But most of the discussion about these two groups tends to center on things like money, possessions and access to services society deems important. For example, in the late-1990s, the big brouhaha was over the pervasive digital divide surrounding computer usage. The axes of this divide were many at the time, including age, gender, income, race and education. In other words, the more male, youthful, white, smart and rich you were, the more likely you were to own and use a computer.

Today, there is a still a digital divide, but it centers more on smartphones than computers. There is still an advantage for wealthier people using both computers and mobile devices, particularly the latter. There is much concern at present regarding this gap, especially given the proliferation of mobile devices of all kinds, as well as the exploding use of QR codes. There is fear that the Digital Have Nots of 2011 won’t be able to partake of these soon-to-be-ubiquitous boxy codes. It is estimated that about 50% of USAmericans will own a smartphone by Christmas 2011, hardly a mandate for their usage.

Those fears may be true, at least for now, but there are optimists who foresee a future in which even all children K-12 will eliminate the digital divide because prices and data plans are getting cheaper. Maybe so, but until then , if all you have is what is known as a “feature phone,” you just can’t begin to appreciate how much better the Digital Haves have it.
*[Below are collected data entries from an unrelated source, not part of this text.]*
First-principles data

Crystal, Space group, Case, Method, Remark, Result
ordered MgGe0.5Si0.5O3, R3, -, rigid-ion Morse (force field), -, volume 10 Å³/atom
ferroelectric LiNbO3, R3c, "neutral Li-on-Nb antisite, 40-atom cell, from the pure elements", PET-OMat-S (machine-learned potential), -, formation energy 11.1 eV
ZnSnO3, C2/m, -, PBEsol, -, volume 12 Å³/atom
ordered In0.4Ga0.6As0.6Sb0.4, Cm, "neutral vacancy on the arsenic sublattice (V_As) (site 3 of 3), 30-atom cell", PBEsol, -, mean outward shift of the defect site's first shell of neighbours -0.480 Å; largest shift of a host atom 1.210 Å
ordered InTe0.75S0.25, -, nanosheet, LAK, doubtful: it includes the strain energy of another functional's geometry, formation energy -0.5 eV/atom
nisbite (NiSb2), -, -, LDA, -, density of states within about 0.2 eV of the Fermi level 0.409 states/eV per atom
Ta2NbGe6, -, "(001)-oriented film, about 14 Å thick ({0001} on the underlying hexagonal axes), with W for the outermost Ta", PBE, -, work function 4.6 eV
ordered In0.8Al0.2As0.4Sb0.6, Cm, -, PET-MAD-S 1.6 (machine-learned potential), -, shear modulus (Hill average) 23.17 GPa; Young's modulus (Hill average) 60.06 GPa; Poisson's ratio (Hill average) 0.296; Vickers hardness (empirical estimate) 3.498 GPa; longitudinal speed of sound in a polycrystal 3.864 km/s; transverse speed of sound in a polycrystal 2.080 km/s
rammelsbergite (NiAs2), -, "(100) facet, 9.3 Å film", PBE, -, work function 4.5 eV
Pt2Al3, P-3m1, "neutral platinum-on-aluminum antisite defect (Pt_Al) (11-fold site), under -0.8% of biaxial strain in the (0001) plane, 45-atom cell", PBE, -, density of states within about 0.4 eV of the Fermi level 0.223 states/eV per atom
MgZnHgTe3, Imm2, "(100) facet, 4.5 Å film", PBE, doubtful: it includes the strain energy of another functional's geometry, surface energy 0.2 J/m2
GeO2, -, "(001) film, about 7 Å thick, with W for the outermost Ge", WC, -, density of states within about 0.2 eV of the Fermi level 0.287 states/eV per atom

| Crystal | Space group | Case | experiment | Functional | Result |
|---|---|---|---|---|---|
| NbV | Pm-3m | - | - | GGA-PBEsol | mass density 7.808 g/cc; average nearest-neighbor distance 2.709 Å; a 3.128 Å; avg. NN distance at the V site (8 neighbors) 2.709 Å |
| Cu | Fm-3m | +1.5% biaxial strain in the (001) plane | unstrained Cu (ccp, Fm-3m): density 8.94 g/cm³ (293 K) | GGA-PBEsol | mass density 9.271 g/cc; average nearest-neighbor distance 2.510 Å; shortest center-to-vertex distance in the Cu coordination polyhedron 2.510 Å; maximum distance from Cu to its first-shell neighbors 2.557 Å; strain along the (001) plane normal -2.282 % |
| A15 W3Si | Pm-3n | - | density 16.2 g/cm³ (X-ray), a = 4.91 Å (A15) | GGA-PBEsol | mass density 16.32 g/cc; average nearest-neighbor distance 2.524 Å; a 4.904 Å; avg. NN distance at the W site (14 neighbors) 2.850 Å |
| PtCuAl2 | P2/m | - | - | GGA-PBEsol | mass density 9.312 g/cc; average nearest-neighbor distance 2.608 Å; a 4.398 Å; lattice parameter b 2.828 Å; cell parameter along the c axis 4.805 Å; lattice angle β of the conventional cell 111.1 degrees |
Simulation summary

Task: estimate the PET-OMAD-S+D3(BJ) (machine-learned potential) result for β-N4Sn3 (biaxially strained by -1% in the (0001) plane).
Answer: strain energy 2.154 meV/atom and average in-plane normal stress (+ tensile, − compressive) -2.116 GPa

Task: estimate the PBEsol result for La5Si3 (space group I4/mcm) (+1.2% shear strain between [100] and [001]).
Answer: mean density of states in a window of roughly ±0.4 eV centred on E_F 0.951 states/eV per atom, strain energy 0.363 meV/atom and shear stress 0.372 GPa

Task: estimate the PBEsol result for B8FeMn (space group P2/m).
Answer: mean density of states in a window of roughly ±0.2 eV centred on E_F 0.192 states/eV per atom, spin polarization around the Fermi energy -9.52 % and maximum local spin moment 0.530 μ_B

Task: estimate the PBE result for ordered Ge0.5Si0.5O2 (space group P-3m1) (under 2 GPa pressure).
Answer: a-axis length 5.447 Å and volumetric mass density 2.360 g/cm^3

Q: What does PBEsol give for LiMgH2 (space group P4/mmm) (on the lattice of LiZnH2)?
A: The lowest optical-branch frequency at the BZ center (negative for an imaginary mode) is -507.0 cm⁻¹.

Q: What does PBE+SOC give for L21 Au2InLu?
A: The mean density of states in a window of roughly ±0.2 eV centred on E_F is 0.386 states/eV per atom and the mean carrier speed at the Fermi energy is 8.775 10⁵ m/s.

Q: What does revPBE give for KLaHf2S6 (space group P4/mmm)?
A: The average volume per atom is 25.0 A^3/atom.

Q: What does PBEsol give for Nb2O5 (space group Pmm2) (+1.6% (010) biaxial strain, out-of-plane dimension fixed)?
A: The calculated minimum direct band gap is 2.067 eV.
Experiment gives unstrained Nb2O5 (orthorhombic T-phase, Pbam) a band gap of 3.42 eV (powder, UV-vis spectroscopy).

Task: estimate the PBE result for ClMn2P (space group P4mm) (remark: doubtful).
Answer: mean density of states in a window of roughly ±0.4 eV centred on E_F 0.356 states/eV per atom

Task: estimate the PBEsol result for ordered Sn0.75Ge0.25O2 (space group I-42m).
Answer: heat of formation -1.62 eV/atom

Task: estimate the PBE result for Ga2O5Si (space group Pnnm) (biaxially strained by -0.5% in the (010) plane).
Answer: average volume per atom 12.1 A^3/atom

Task: estimate the r²SCAN result for CuTa3 (space group Pm-3m).
Answer: heat of formation 0.17 eV/atom

Q: What does rSCAN give for Al2As3Ga2Sb (space group Pm) (remark: doubtful: it includes the strain energy of another functional's geometry)?
A: The heat of formation is -0.46 eV/atom.

Q: What does PBE+D3(BJ) give for AlCuTe2 (space group Amm2)?
A: The heat of formation is -0.05 eV/atom.

Q: What does PBEsol give for AuCu2Sn (space group Ama2)?
A: The a-axis length is 4.322 Å, the b-axis lattice constant is 10.16 Å, the lattice constant c is 5.709 Å, the volumetric mass density is 11.73 g/cm^3 and the average distance from each atom to its closest neighbor is 2.623 Å.

Task: estimate the PBE result for Ni.
Answer: net spin moment 0.62 Bohr magnetons per atom
When it is measured, the saturation moment per atom is 0.6 μB (bulk).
{"formula": "trigonal AuCdSn₂", "sg": "#164", "xc": "PBE", "ρ_calc [g cm⁻³]": 8.687, "average nearest-neighbor distance [Å]": 2.882, "cell parameter a [Å]": 4.582, "unit cell dimension c [Å]": 5.749, "⟨d⟩ from the Cd site to its 8 NNs [Å]": 3.083}
{"formula": "willemite-II Si₃N₄", "case": "(110) biaxial strain, ε = -3%", "xc": "PBEsol", "ρ_calc [g cm⁻³]": 3.615, "average nearest-neighbor distance [Å]": 1.718, "shortest center-to-vertex distance in the Si coordination polyhedron [Å]": 1.714, "maximum distance from Si to its first-shell neighbors [Å]": 1.741, "(110) out-of-plane strain [%]": 1.727, "expt.": "unstrained Si3N4 (P63/m): density 3.2 g/cm³ (ceramic, hot-pressed, >95% Si3N4)"}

Calculated properties

| crystal | space group | theory | result |
|---|---|---|---|
| Mg6AuSn2 | Immm | DFT (r2SCAN) | density of states at the Fermi energy 0.41 per eV per atom |
| BaMgBe2(BO3)2F2 | P-3c1 | r²SCAN shifted to the HSE06 gap | photon energy at which the direct absorption coefficient reaches 1 μm⁻¹ 8.39 eV; calculated absorption onset energy minus bandgap 0.15 eV; photon energy at which the direct absorption coefficient reaches 10 μm⁻¹ 8.84 eV; coefficient of direct absorption for 589 nm light 0.00 per μm; ideal PCE at 0.5 μm absorber thickness (direct transitions only) 0.0 % |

PBE predicts that WC-type MoP has a volume of 15 Å³/atom. In experiments on it, the volume is 14.35 Å³/atom (diffraction).
PET-OMat-S (machine-learned potential) gives LiSbSeS [Pm] a volume of 23 Å³/atom.
SevenNet-l3i5+D3(BJ) (machine-learned potential) gives Al₂TeSe [R3m] a volume of 29 Å³/atom.
r²SCAN gives Li₄CuAg₃S₄ [I-42m] a volume of 17 Å³/atom.
PBE gives Co2IrAl3 [P-3m1] a volume of 12 Å³/atom.
PBEsol gives D022 VNi3 [I4/mmm] a volume of 11 Å³/atom. When it is measured, the volume is 11.14 Å³/atom (diffraction).
PBEsol gives GdZnSi [P-6m2] a volume of 19 Å³/atom.
PBEsol gives body-centered cubic Li a volume of 20 Å³/atom. Measurements on it find a volume of 21.63 Å³/atom (293 K, diffraction).
rev-vdW-DF2 predicts that InSbSeTe₂ [R3m] has a volume of 30 Å³/atom.
GFN1-xTB (tight binding) gives B₄P₃N [P-43m] a volume of 10 Å³/atom.
PBEsol predicts that Y3InAlN5 [Imm2] has a volume of 13 Å³/atom.
PBE+D3(BJ) predicts that Bi₂SbAsSeTe₅ [Pm] has a volume of 31 Å³/atom.
PBEsol gives B2 CoSi a volume of 10 Å³/atom.
WC predicts that CuPt-ordered In₂AsSb has a volume of 32 Å³/atom.
PBE predicts that Be₄Zn₆Se₃STe₆ [Pm] has a volume of 24 Å³/atom.
PET-MAD-S 1.6 (machine-learned potential) gives Ga5P2N2As [Cm] a volume of 17 Å³/atom.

DFT results

Compound & Symmetry & System & experiment & Theory & Remark & Calculated direct band gap [eV] \\
\hline
rhombohedral sodium niobate & R3m, no. 160 & - & NaNbO3 (Pbcm): smallest direct gap = 4.45 eV (295 K, spectroscopic ellipsometry) & PBEsol & - & 3.381 \\
hexagonal ZrSiC2 & P63mc, no. 186 & uniaxially strained by -2.25% along [0001] & - & HSE06@PBE & - & 1.711 \\
stishovite (silica) & - & - & optical gap = 8.75 eV (single crystal, 290 K, optical absorption threshold) & HSE06@PBE & - & 7.695 \\
zinc-blende AlAs & F-43m & +2.25% biaxial strain in the (001) plane, other dimensions held & unstrained AlAs (F-43m): smallest direct gap = 3.02 eV (300 K) & HSE06@PBE & - & 2.310 \\
delafossite RhCuO2 & - & +1.6% strain along [1-100], no Poisson relaxation & - & PBEsol & - & 0.940 \\
CdHgTe2 & P3m1 & at 4 GPa & - & PBEsol & doubtful: the gap is so narrow that the bands may be crossed or inverted & 0.036 \\
rhombohedral potassium bismuth telluride (KBiTe2) & R-3m, no. 166 & - & - & HSE06@PBE & - & 1.782 \\
rhombohedral SnPb4S4Te & R3m, no. 160 & uniaxially strained by +3% along [010] & - & HSE03 & - & 0.464 \\
trigonal magnesium tin nitride & P3m1, no. 156 & - & MgSnN2 (alloy, Fm-3m): band gap = 2.3 eV & B3LYP & - & 1.143 \\
monoclinic cadmium zinc oxide (CdZn2O3) & Cm, no. 8 & - & - & HSE06@PBE & - & 1.761 \\
Al8P3As5 & Amm2 & on the lattice of Ga8P3As5 & - & LDA & - & 1.371 \\
beta-germanium nitride & - & - & - & PBEsol & doubtful & 2.132 \\
tetragonal Cd3SeTe2 & I-4m2, no. 119 & - & - & PBE0@PBE & doubtful: the k-mesh, or the interpolation on it, may be too coarse & 1.995 \\
monoclinic GaAl2In3P3As3 & Cm, no. 8 & - & - & GLLB-SC & - & 1.968 \\
Cs2NaAlH6 & Fm-3m & - & - & HSE03 & - & 3.563 \\
trigonal Ga2In2SSe3 & P3m1, no. 156 & uniaxially strained by +1% along [1-100] & - & PBE+D3(BJ) & - & 0.349 \\
rhombohedral BiSb3Se3Te3 & R3m, no. 160 & uniaxially strained by +1.6% along [100] & - & PBE+D3(BJ) & - & 0.165 \\
CdCl2 & P42/mnm & - & CdCl2 (R-3m): band gap = 6.4 eV (single crystal, near-normal-incidence reflectance) & HSE06@PBE & - & 3.827 \\
Sn2S3Se & Ima2 & - & - & PBE+D3 & - & 0.773 \\
orthorhombic lead selenide & Cmcm, no. 63 & - & PbSe (rocksalt, Fm-3m): smallest direct gap = 0.29 eV (300 K) & HSE03 & - & 1.170 \\
trigonal Al4Se3S & P3m1, no. 156 & - & - & LDA & - & 1.998 \\
MgZnGe2O6 & R3 & - & - & HSE06@PBE & - & 4.978 \\
trigonal cadmium zinc sulfide (CdZn3S4) & P3m1, no. 156 & - & Cd0.25Zn0.75S (alloy, P63mc): band gap = 3.2 eV (film, optical absorption) & HSE06 & - & 2.841 \\
tetragonal Tl2ClBr & P4mm, no. 99 & - & - & PBE & - & 2.046 \\
orthorhombic Ge2SSe & Pmmn, no. 59 & - & Ge2SSe (alloy, Pnma): smallest direct gap = 1.38 eV (polarised absorption and photoreflectance) & B3PW91 & doubtful: the step to a band edge, which was taken from another method's bands, may not hold here & 1.136 \\
Al2PAs & Pm & +1.6% uniaxial strain along [010] & - & PBE+D3 & - & 1.327 \\
Cd4Te3Se & P-43m & - & - & GLLB-SC & - & 1.132 \\
monoclinic SnGaScMgN4 & Pm, no. 6 & - & - & PBE & - & 1.302 \\
Zn6GaAl3O12 & Cm & - & - & PBE0 & - & 3.928 \\
monoclinic magnesium zinc oxide (MgZnO2) & Pm, no. 6 & +2% biaxial (010) strain at constant perpendicular cell length & MgZnO2 (alloy, P63mc): band gap = 4.5 eV (film) & GLLB-SC & - & 3.754 \\
tetragonal scandium indium nitride (Sc2InN3) & I4/mmm, no. 139 & - & - & RPBE & - & 0.621 \\
cubic ThPdSn intermetallic & F-43m, no. 216 & - & - & r2SCAN & - & 0.662 \\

But as Jesus said in Mark 14:7, “The poor you will always have with you, and you can help them any time you want.” (NIV) I’m not sure if that means we need to provide all of those kids (or their feature-phone parents) a new iPhone. I’ll leave that point for you to ponder.
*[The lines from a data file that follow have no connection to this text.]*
Computed values

Crystal & Symmetry & Method & Energy relative to the P21/c phase [meV/atom] \\
\hline
gold monosulfide (AuS) & No. 12 & RPA@r2SCAN & -25.24 \\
crystal & symmetry & system & method & remark & result \\
\hline
α-quartz silicon(IV) oxide & - & carbon dopant on an oxygen site, μ$_{tot}$(q = +2) = 0 μB, μ$_{tot}$(q = +1) = 1 μB & DD-r2SCAN & one charge is never the lowest (negative U) & ΔQ (+2/+1) 1.68 amu^½ Å; largest atomic displacement between the +2 and +1 charge states 0.13 angstrom \\
wurtzite GaN & P63mc & Hg on Ga's site, net spin 1 μB at charge 0 and 0 μB at charge -1 & DFT-r2SCAN & - & ΔQ (0/-1) 1.13 amu^½ Å; largest atomic displacement between the 0 and -1 charge states 0.06 angstrom \\
diamond-cubic germanium & Fd-3m & substitutional silver impurity, μ$_{tot}$(q = 0) = 1 μB, μ$_{tot}$(q = -1) = 2 μB & DFT-HSE06 & the spin is unsure & ΔQ (0/-1) 2.17 amu^½ Å; largest atomic displacement between the 0 and -1 charge states 0.08 angstrom \\
monoclinic HfO2 & P21/c & B on Hf's site, net spin 1 μB at charge 0 and 0 μB at charge -1 & DD-r2SCAN & it has rearranged away from the named sites & ΔQ (0/-1) 3.21 amu^½ Å; largest atomic displacement between the 0 and -1 charge states 0.20 angstrom \\
InGaZnO$_4$ (indium gallium zinc oxide) & P2/m & interstitial hydrogen atom neighboring a tin dopant on a gallium site, cation-ordered cell, M = 1 μB at charge +1, M = 0 μB at charge 0, metastable structure in charge state +1 & DFT-r2SCAN & one charge is never the lowest (negative U); the pair isn't bound at some charges & ΔQ (+1/0) 3.12 amu^½ Å; largest atomic displacement between the +1 and 0 charge states 0.39 angstrom \\
4H-carborundum & - & silicon vacancy neighboring a phosphorus dopant on a carbon site, at the h site of Si and the k site of C, spin moment 1 μB in charge state 0 and 0 μB in charge state -1 & DFT-r2SCAN & the same atoms are lower as another defect; the spin is unsure; it has rearranged away from the named sites & ΔQ (0/-1) 6.81 amu^½ Å; largest atomic displacement between the 0 and -1 charge states 0.99 angstrom \\
β-trisilicon tetranitride & - & tin dopant on a silicon site, μ$_{tot}$(q = 0) = 0 μB, μ$_{tot}$(q = -1) = 1 μB & DFT-HSE06 & one charge is never the lowest (negative U) & ΔQ (0/-1) 4.71 amu^½ Å; largest atomic displacement between the 0 and -1 charge states 0.36 angstrom \\
diamond cubic elemental silicon & - & substitutional platinum impurity, μ$_{tot}$(q = +1) = 1 μB, μ$_{tot}$(q = 0) = 0 μB & DD-r2SCAN & the spin is unsure & ΔQ (+1/0) 2.32 amu^½ Å; largest atomic displacement between the +1 and 0 charge states 0.14 angstrom \\
alpha-aluminum(III) oxide & - & gallium dopant on an aluminum site, μ$_{tot}$(q = -1) = 1 μB, μ$_{tot}$(q = -2) = 0 μB & HISS & one charge is never the lowest (negative U) & ΔQ (-1/-2) 2.72 amu^½ Å; largest atomic displacement between the -1 and -2 charge states 0.25 angstrom \\
m-zirconium(IV) oxide & - & zirconium vacancy, N↑ − N↓ equivalent to 0 μB at q = -2 and 1 μB at q = -3, higher-lying local minimum at q = -3 & DD-r2SCAN & one charge is never the lowest (negative U) & ΔQ (-2/-3) 6.92 amu^½ Å; largest atomic displacement between the -2 and -3 charge states 1.20 angstrom \\
ordered Hf$_{0.5}$Zr$_{0.5}$O$_2$ & Pc & platinum dopant on a hafnium site, μ$_{tot}$(q = 0) = 0 μB, μ$_{tot}$(q = -1) = 1 μB & DFT-HSE06 & - & ΔQ (0/-1) 4.11 amu^½ Å; largest atomic displacement between the 0 and -1 charge states 0.49 angstrom \\
β-gallium sesquioxide & - & gallium vacancy, Ga site surrounded by 4 O atoms averaging 1.84 Å away, m$_{tot}$(q = +1) = 2 μB, m$_{tot}$(q = 0) = 1 μB & HISS & the same atoms are lower as another defect; one charge is never the lowest (negative U) & ΔQ (+1/0) 3.40 amu^½ Å; largest atomic displacement between the +1 and 0 charge states 0.32 angstrom \\
zinc-blende Si$_{0.5}$Ge$_{0.5}$ & - & palladium dopant on a silicon site, ordered alloy, total magnetic moment 0 μB for q = 0 and 1 μB for q = -1 & DFT-r2SCAN & the same atoms are lower as another defect; the spin is unsure & ΔQ (0/-1) 4.48 amu^½ Å; largest atomic displacement between the 0 and -1 charge states 0.19 angstrom \\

The fact remains, though, no matter how much we try to level the playing field, no matter how much prices drop, there will continue to be Digital Divides. Why? Because technology is not a lumbering turtle. It is a sprinting cheetah. And the people who live on the bleeding edge of tech will always be among the first to adopt the new gadgets. It will take time for a proletariat drift to occur in which the masses can join the party.

In the mean time, marketers must keep apace of the changes around us, even if it means leaving some folks wondering how in the heck to order their hamburgers on the iPads the Stacked chain provides. Sure, we must be cognizant to not just leave them standing in the cold, yet be ever diligent in exploring new ways to do old things, leveraging the latest technological innovations of the day.

To them I say, “Have at it!” I welcome the change, and will meet them on the other side of the divide.

Dr “I May Be Short, But I’m Fast” Gerlich



2 responses

23 02 2011
Austin Jones

When you mentioned the “sprinting cheetah” life cycle of technology, it brought the thought to my mind of leasing technology instead of buying it. I proceeded to finish reading the post and my questions were answered… “Buy Back Program”! I’m actually surprised this is the first time I have come across a program such as this…(although I will admit to being a bit of a lagger due to my profession as a stingy bean counter)

It seems Best Buy hit the bulls eye with that particular ad.

23 02 2011

You are so right! Best Buy is very smart to offer this, because the ear of obsolescence often keeps people from ever buying in the first place.